One of the classic images of America is that of the cowboy, a rugged individual living close to the land. Suli Yi of VOA’s Mandarin service has the story of a modern-day cowboy whose talents have taken him far beyond his home on the range. Paul Miller narrates.

The town of Dusty sits in the mountains of the western state of Washington, near Idaho. There are all of 11 people living here. They include Wylie Gustafson and his wife Kimberly. Wylie is a rancher, a country singer, and America’s most famous yodeler. It’s a vocal technique that comes in handy on a cattle ranch. Wylie says about yodeling, “To me yodeling is an art form and it’s a lost art form. So I’m trying to revive the lost art of yodeling.”

Wylie has performed at the Grand Ole Opry in Nashville, Tennessee, the heart of country music, 45 times. He’s produced nine albums of singing and yodeling - but his most famous yodel was not for a record album.

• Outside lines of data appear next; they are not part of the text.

First-principles data

Task: estimate the RPBE result for the (001) facet of Fe4V (Fmmm) (slab: large).
Answer: ΔE_CH* (RPBE) 0.84 eV

Task: estimate the RPBE result for the (001) facet of Ni2MgGe2 (Cmcm) (slab: large).
Answer: ΔE_CH* (RPBE) 2.94 eV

DFT results

With B1WC, we obtain for S2 Sn1 in #166 (uniaxially strained by -1.2% along [1-100]) a calculated smallest direct gap of 2.358 eV. Experimentally, unstrained S2 Sn1 (CdI2 type (C6), P-3m1) has a smallest direct gap of 2.88 eV (direct transition, optical absorption). Calculations on ordered Al0.25Ga0.75N in #25 with HSE yield a calculated smallest direct gap of 3.539 eV. When Al0.25Ga0.75N (alloy, P63mc) is measured, the band gap is 3.95 eV (film, 106 nm, 300 K, spectroscopic ellipsometry). Calculations on β-GaS ([11-20], [1-100] shear strain component = +4.5%) with LC-ωPBE yield a calculated smallest direct gap of 7.693 eV. Experimentally, unstrained GaS (P63/mmc) has a smallest direct gap of 3.05 eV. With DSH, we obtain for Zn4SeTe2S in Cm a calculated smallest direct gap of 2.128 eV. With rSCAN, we obtain for ordered Cd0.25Zn0.75O in #115 (biaxial ε∥ = -1.5%, (001) plane) a calculated smallest direct gap of 0.621 eV. Experimentally, Cd0.25Zn0.75O (alloy, P63mc) has a band gap of 2.46 eV (film, near-band-edge luminescence). Calculations on C22H12S4 in P-1 with HSE06+D3 yield a calculated smallest direct gap of 2.453 eV. Calculations on C6H4BrNO2 in P1 (at 2 GPa) with DD-r2SCANH yield a calculated smallest direct gap of 5.609 eV. With GW (G₀W₀@r2SCAN), we obtain for As1 Ga5 N2 P2 in #44 (uniaxially strained by -2% along [010]) a calculated smallest direct gap of 1.239 eV.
Calculated properties

Ti5Si3 (pentatitanium trisilicide) in P6_3/mcm, No. 193, lithium impurity atoms dissolved, element-rich limits at μi = μi(pure element) or where a vacancy formation energy reaches zero, other compounds neglected; r2SCAN (remark: this method missed its lab check); equilibrium activation energy for diffusion by the Ti vacancy mechanism, relative to its most stable site (Ti-rich limit): 5.45 eV; Q (V_Ti mechanism, equilibrium, Si-rich, from the most stable site): 4.04 eV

When BiSc₄Te₃ in I4/mmm is calculated with r2SCAN+rVV10, with independent particles, the film's extinction coefficient k at 365 nm is 1.49 and the film's refractive index n at 365 nm is 2.68.

When CaZrGeO5 in P-1 is calculated with r2SCAN with the gap of HSE06, with independent particles, the film's extinction coefficient k at 365 nm is 0.00 and the film's refractive index n at 365 nm is 1.93.

When the (221) surface plane of Ba₃ZrF₁₀ in Cmcm is calculated with r²SCAN, the surface energy is 0.4 J/m².

When Ti3Ni2Zn3 in P-62m is calculated with r²SCAN, the shear modulus is 56 GPa and the Young's modulus is 149 GPa.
PBEsol gives BST 50/50 (BaSrTi<sub>2</sub>O<sub>6</sub>) in P4/mmm a lattice constant a of 3.930 angstrom, a cell parameter along the c axis of 7.856 angstrom, a mass density of 5.701 g/cm^3 and an avg. NN distance r<sub>NN</sub> of 2.115 angstrom.
MEAM (force field) gives TiAl2 in Cmmm (+2.25% uniaxial strain along [001]) (remark: without LO-TO splitting) a highest-frequency Γ mode without LO–TO splitting of 367 1/cm.
MACE-MPA-0 (machine-learned potential) gives Co<sub>2</sub>PtRh in P3m1 a volume per atom of 13 A^3/atom.
PBEsol predicts that AuMg<sub>3</sub> in P6<sub>3</sub>/mmc (+1.6% biaxial strain in the (0001) plane, other dimensions held) has a density of electronic states g(E) within roughly 0.2 eV on either side of the Fermi level of 0.316 states/eV per atom, a strain-induced change in total energy of 4.701 meV/atom and an average in-plane stress (tensile positive) of 2.427 GPa.
PBE+D3(BJ) gives S in P3221 a harmonic mean of the directional hole effective masses of 0.812 m0.
r²SCAN gives FeB-type CuLa (remark: doubtful) a density of electronic states g(E) within roughly 0.2 eV on either side of the Fermi level of 0.595 states/eV per atom.
rVV10 predicts that Ge<sub>2</sub>Te<sub>5</sub>V<sub>2</sub> in P-3m1 has a mass density of 6.007 g/cm^3, an avg. NN distance r<sub>NN</sub> of 2.867 angstrom, a lattice constant a of 4.124 angstrom, a cell parameter along the c axis of 16.61 angstrom and an average of the 6 shortest interatomic distances from the V site of 2.840 angstrom.
r²SCAN predicts that Mn2S3O8 in C2/c has a largest atomic spin magnetic moment of 4.580 Bohr magnetons.
vdW-DF-C09 predicts that AgAu<sub>2</sub>CoSn<sub>4</sub> in P2/m (+1% uniaxial strain along [010]) has a density of electronic states g(E) within roughly 0.2 eV on either side of the Fermi level of 0.580 states/eV per atom and a largest atomic spin magnetic moment of 0.000 Bohr magnetons.
PET-OMat-S (machine-learned potential) gives Pb3SSe2 in I4/mmm a ΔH<sub>f</sub> of -0.6 eV/atom.
HSE06@PBE gives a 2D slab of Bi<sub>2</sub>GeTe<sub>4</sub> (+0.5% uniaxial strain in its plane, at right angles to a shortest lattice vector) (remark: doubtful) an ionization energy of 4.9 eV.
PBEsol gives Au7Zn in P2/m (+1.5% uniaxial strain along [010], other dimensions held) a density of electronic states g(E) within roughly 0.2 eV on either side of the Fermi level of 0.297 states/eV per atom, a strain-induced change in total energy of 2.416 meV/atom and a longitudinal stress in uniaxial tension (+) or compression (−) of 2.888 GPa.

tetragonal InRb2Te4Tl [I-4] | HSE | calculated Eg^dir 1.30 eV
MgBeS2 [P3m1] | HSE | calculated Eg^dir 4.31 eV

Computed values

| Formula | System | Functional | Remark | Result |
|---|---|---|---|---|
| gaseous RuH2 | name: ruthenium dihydride | PBE0-D3(BJ)//ωB97X-D3(BJ) | not checked against measurements | vertical ionization potential 8.32 eV; adiabatic IP (cation undergoes rearrangement) 7.45 eV; vertical electron affinity 0.48 eV; adiabatic electron affinity (AEA) 0.87 eV; anion vertical electron detachment energy (VEDE) 1.88 eV |
| gaseous Me2S | name: dimethyl sulfide | PBE0-D3(BJ)//ωB97X-D3(BJ) | - | vertical ionization potential 8.55 eV; AIE 8.44 eV |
DFT results

crystal  case  theory  remark  result
bare Ag(111)  ordered monolayer of the carboxylic acid C5H10O2 (R-COOH → RCOO* + ½ H2, R = butyl), 4.63 molecules per nm², 1 per cell  rev-vdW-DF2  not checked against measurements  energy change per molecule on reaction of the gas with the uncoated surface (negative if energy is released) -0.47 eV; grafting energy per unit area from the vapour onto the ungrafted surface (negative = favourable) -2.2 eV/nm²; work function of the bare surface 4.77 eV
bare (101) surface of anatase TiO2  ordered monolayer of the amine C12H27N (R-NH2 → RNH2*, R = dodecyl), packing density 5.17 molecules/nm², 2 per supercell  rev-vdW-DF2  not checked against measurements  energy change per molecule on reaction of the gas with the uncoated surface (negative if energy is released) -2.01 eV; grafting energy per unit area from the vapour onto the ungrafted surface (negative = favourable) -10.4 eV/nm²
(0001)-oriented alpha-quartz SiO2 substrate with 9.7 geminal surface hydroxyls per nm²  ordered monolayer of the aminosilane C15H35NSi (O-H* + R-SiMe2(NMe2) → O-SiMe2R* + HNMe2, R = undecyl), packing density 2.44 molecules/nm², 2 per supercell  optB88-vdW on rev-vdW-DF2 geometries  not checked against measurements  energy change per molecule on reaction of the gas with the uncoated surface (negative if energy is released) -1.60 eV
clean molybdenum (110) surface  ordered monolayer of the phosphonic acid C12H11O3P (R-PO(OH)2 → RPO3H* + ½ H2, R = biphenyl-4-yl), packing density 3.58 molecules/nm², 1 per supercell  r2SCAN+rVV10 on rev-vdW-DF2 geometries  not checked against measurements  energy change per molecule on reaction of the gas with the uncoated surface (negative if energy is released) -3.55 eV; work function of the bare surface 4.76 eV
bare W(110)  ordered monolayer of the phosphonic acid C18H39O3P (R-PO(OH)2 → RPO3* + H2, R = octadecyl), 4.04 molecules per nm², 2 per cell  BEEF-vdW on rev-vdW-DF2 geometries  not checked against measurements  energy change per molecule on reaction of the gas with the uncoated surface (negative if energy is released) -4.09 eV; work function of the bare surface 5.07 eV
clean ruthenium (0001) surface  ordered monolayer of the phosphonic acid C8H19O3P (R-PO(OH)2 → RPO3* + H2, R = octyl), packing density 3.97 molecules/nm², 1 per supercell  r2SCAN+rVV10 on rev-vdW-DF2 geometries  not checked against measurements  energy change per molecule on reaction of the gas with the uncoated surface (negative if energy is released) -2.77 eV; work function of the bare surface 5.17 eV
bare α-Al2O3(0001) slab  ordered monolayer of the carboxylic acid C19H38O2 (R-COOH → RCOO* + H*, R = octadecyl, H* on a surface anion), packing density 3.41 molecules/nm², 2 per supercell  BEEF-vdW on rev-vdW-DF2 geometries  not checked against measurements  energy change per molecule on reaction of the gas with the uncoated surface (negative if energy is released) -3.45 eV
bare Cu(100)  ordered monolayer of the thiol C10H5F17S (R-SH → RS* + ½ H2, R = 1H,1H,2H,2H-perfluorodecyl), 2.25 molecules per nm², 1 per cell  optB88-vdW on rev-vdW-DF2 geometries  not checked against measurements; without the metal adatoms that real thiolates bind  energy change per molecule on reaction of the gas with the uncoated surface (negative if energy is released) -2.44 eV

| formula | symmetry | functional | computed band-gap energy [eV] |
|---|---|---|---|
| Ni3FeV2 | P4/mmm, no. 123 | DFT-HSE06 | 0.00 |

First-principles data

transition-state theory on ωB97M-V//r2SCAN+rVV10 predicts that the reaction O-H* + APTES → O-Si(OEt)2(C3H8N)* + EtOH (APTES = (3-aminopropyl)triethoxysilane) on amorphous SiO2 with 4.1 OH per nm² (1.45 nm² cell, gas at 10 Pa) (remark: r2SCAN+rVV10 missed its lab check on sticking probabilities; a lower path may exist; one patch of a glass that a learned potential made; the slab has a lower form; with estimated vibrations) has a log10 of the site-normalized net reaction rate in s⁻¹ at 150 °C, with competing channels neglected of -1.7, a log10 of the site-normalized net reaction rate in s⁻¹ at 250 °C, with competing channels neglected of -0.3, a log10 of the site-normalized net reaction rate in s⁻¹ at 350 °C, with competing channels neglected of -1.0 and a log10 of the site-normalized net reaction rate in s⁻¹ at 450 °C, with competing channels neglected of -1.5.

Computed values

Si2CGe (Pmn21) / PET-OMat-S (machine-learned potential) / V/N: 15.1 Å³ per atom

Simulation summary

Q: What does PET-OMat-S (machine-learned potential) give for TiNi$_2$As$_2$ [P$\bar{3}$m1, no. 164]?
A: The formation energy per atom is -0.48 eV per atom.

Task: estimate the PET-OMat-S (machine-learned potential) result for Cs2Al2As2S [C2/m] (at 6 GPa).
Answer: lowest zone-center optical phonon frequency (negative if imaginary) 56.86 cm^-1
First-principles data

At the HISS level, the (100) surface of Y2Te3 [Fddd] (8.6 Å film) shows a theoretical band gap of 1.78 eV.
Simulation summary

| Compound | Theory | Remark | Specific heat capacity in the harmonic approximation at 500 K [J/(g K)] | Specific heat capacity in the harmonic approximation at 600 K [J/(g K)] |
|---|---|---|---|---|
| amorphous Al2O3-MgO (molar ratio 34.2:65.8) | r2SCAN+rVV10 | a learned potential made the glass | 1.05 | 1.10 |
| amorphous Ge48Se27Te25 | r2SCAN+rVV10 | a learned potential made the glass | 0.279 | 0.280 |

“In 1996 I was contacted by a small company by the name of Yahoo," he says. "They were a startup Internet Company that not many people knew of, and they wanted to do a commercial. They wanted a yodel that would represent the carefree attitude of their company. I was asked to come in the studio and yodel. They wanted a yodel so I came up with three notes that sound like this ’Yahoo’.”

That was worth a half a million dollars Wylie and Kimberly used to build an indoor training field for their cutting horses, the specially-trained animals that separate some cattle from the rest of the herd. He remarks on his star, “Whiskey are you a star? Yes, yes you are a star. This horse here is my cutting horse. He’s won over $15,000 in show money. He’s a very good, he’s one of the top cutting horses in the northwest. In cutting, you go into a herd of cattle. You take one cow away from the herd and since cows are a herd animal, that one cow wants to move back to the herd, but you position your horse between that one cattle and the rest of the herd, drop your reigns and the horse keeps the other cow away from the herd.”

And the horse is a cowboy’s most important piece of equipment. Wylie has a dozen horses, 20 head of cattle, and a dozen bison as well. When speaking about his songs he says, “My songs come from my daily life here on the ranch. Whether it is roping or cutting, or just riding a horse on a peaceful morning, with all my troubles behind me.” His wife Kimberly says,
“I help keep his ranch running as smooth as possible so that he can continue singing. We’re happy together. This happiness helps him to create music.”

Wylie’s fans say his music captures the essence of cowboy life: its honesty, its genuineness, and the fun and the freedom. And there are also the clothes, and the yodeling.